Establishment of the NEA Fellowship
Federal programs supporting arts began in the 1960s with the formation of the National Endowment for Arts. Literature is the only art form where individual artists are given this award. Literature consists of poetry or prose (fiction and creative non-fiction). There is a two-year cycle, so if poetry is featured one year, prose is featured the next. (There is also a Translation project, but Lambert’s talk focused on writing.)
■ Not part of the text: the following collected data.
Simulation summary

La2Pd4Ga3Al [C222], Pt substituting for Pd (site 1 of 3), 1 in 12 by PBEsol → density of states N(E) averaged over approximately EF ± 0.4 eV 0.633 states/eV per atom
Hf₃VS₈ [P2/m, No. 10], Ta dopant on a Hf site (Ta_Hf) (site 1 of 3), 1-in-6 replacement by HSE06+D3(BJ) → density of states N(E) averaged over approximately EF ± 0.4 eV 0.176 states/eV per atom, spin polarisation near the Fermi level 42.15 %, total spin moment per cell 2.431 Bohr magnetons, maximum local spin moment 1.325 Bohr magnetons
RhPt3Al4 [R3], Zn substituting for Al (next to 6 Al, 5 Pt and 2 Rh), 1 in 16 by r2SCAN+SOC → density of states N(E) averaged over approximately EF ± 0.4 eV 0.405 states/eV per atom
Ag₆SnSb [P4/mmm, No. 123] by r2SCAN → density of states N(E) averaged over approximately EF ± 0.4 eV 0.265 states/eV per atom
PtInF₆ [C2/m, No. 12], Ge dopant on an In site (Ge_In), 1-in-4 replacement by rVV10 → density of states N(E) averaged over approximately EF ± 0.4 eV 0.368 states/eV per atom
AgSn4Sb5 [I4/mmm], neutral Sn-on-Ag antisite, 50-atom cell by rSCAN → density of states N(E) averaged over approximately EF ± 0.4 eV 0.436 states/eV per atom
MgTaPd₆ [P4/mmm, No. 123] by PBEsol → density of states N(E) averaged over approximately EF ± 0.4 eV 0.541 states/eV per atom
BaScP [P4/nmm, No. 129] by LDA → density of states N(E) averaged over approximately EF ± 0.4 eV 1.098 states/eV per atom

At the HSE level, the (010) surface plane of hafnium zirconium nitride (HfZr3N2) (Amm2) (thickness t = 7.6 Å) shows a density of states within about 0.2 eV of the Fermi level of 0.416 states/eV per atom.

Approximately 1,500 enter annually, and only one fellowship is awarded per year; $25,000.00 is awarded to the Creative Writing Fellow.
Prose Eligibility
You are eligible to apply if you have published:
- At least five different short stories, works of short fiction, excerpts from novels or memoirs, or creative essays (or any combination thereof) in two or more literary journals, anthologies, or publications that regularly include fiction and/or creative nonfiction as a portion of their format
- Or a volume of short fiction or a collection of short stories
- Or a novel or novella
- Or a volume of creative non-fiction
Although the eligibility rules do not say so in so many words, self-published books are not eligible.
Application
There is no charge to apply. Submit only one application for 2020 funding. For Prose, apply between January 1, 2019, and March 6, 2019. Always apply, if for no other reason than it can help your writing career. “You just never know,” Lambert said.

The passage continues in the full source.